**INSTRUCTIONS FOR THE TASK**
For each of these statements, answer yes or no as to whether it agrees with the text on re-enchantment below, and quote the deciding words exactly: 1. The views from the library look across the River Thames. 2. The writer expects Bacchus and Merlin to take the writer's orders. 3. The writer is writing on Easter Sunday.

#### TEXT ####

If you type re-enchantment or re-enchanting into your search engine it is likely that you will soon come across a podcast of that name hosted by the excellent Justin Brierley and Belle Tindall from the roof of the library in Lambeth Palace, the official residence of the Archbishop of Canterbury, my boss. Views from the library look across the River Thames in the heart of London to the Houses of Parliament, Big Ben and Westminster Abbey. Each week on the podcast Brierley and Tindall interview a personality who they perceive is re-enchanting life in some way. I enjoy it very much and would highly recommend it to you but again I wonder if C.S Lewis, Charles Williams or J.R.R Tolkien were to be guests would they recognise the material discussed each week as re-enchantment?

And what if Bacchus from Prince Caspian were to enter, or Merlin from That Hideous Strength? As Susan says to Lucy in Prince Caspian, “I wouldn’t have felt safe with Bacchus and all his wild girls if we’d met them without Aslan.”

And that is the point that I wish to make. In my imagination I intend to take Bacchus and his maenads from Prince Caspian, and Merlin from That Hideous Strength into the library of Lambeth Palace for a recording of Re-enchanting. I don’t think that we will need to worry about security. Merlin will soon put everyone into an enchanted sleep as he did to MacPhee in the house of St Anne’s on the Hill.

Justin Brierley and Belle Tindall in the library of Lambeth Palace and their magnificent view across the River Thames.

But here I am claiming for myself an authority that I do not possess. Did I say that I would introduce Bacchus and Merlin to Justin Brierley and Belle Tindall? I doubt very much if either of these masters of enchantment would take orders from me. Unless Aslan and the Pendragon were present the holiday that I spoke of earlier would be mere chaos and, perhaps, worse than that: it might be carnage. There must be true authority if a re-enchanted world is to be life giving. In That Hideous Strength there is considerable doubt about whether Merlin will serve good or evil. The same is true of Bacchus and the Maenads also.

And what of the holiday of which I spoke earlier? I am sure that my readers know that the origin of this word is holy-day and so I am writing this on Holy Saturday, the eve of Easter, the day on which Christ rested in the tomb before his resurrection, or alternatively the day on which he harrowed hell. Or maybe both. He does not suffer from the limitations that we do. This is the holiest weekend of the Christian year.

#### EXCERPTED RECORDS ####

Compound; Symmetry; Theory; Enthalpy of formation [eV per atom]
Eu3Ir4Ge4; I-43m; DFT (r2SCAN); -0.76
YAgSn2Se4; C2/m; HSEsol; -0.89
Sr6Sb3Cl; R-3c; r²SCAN+rVV10; -1.41
K4ZnP2; R-3m; DFT (r2SCAN); -0.53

####

**SOLUTION BELOW**
1. Yes: "Views from the library look across the River Thames"
2. No: "I doubt very much if either of these masters of enchantment would take orders from me"
3. No: "I am writing this on Holy Saturday, the eve of Easter"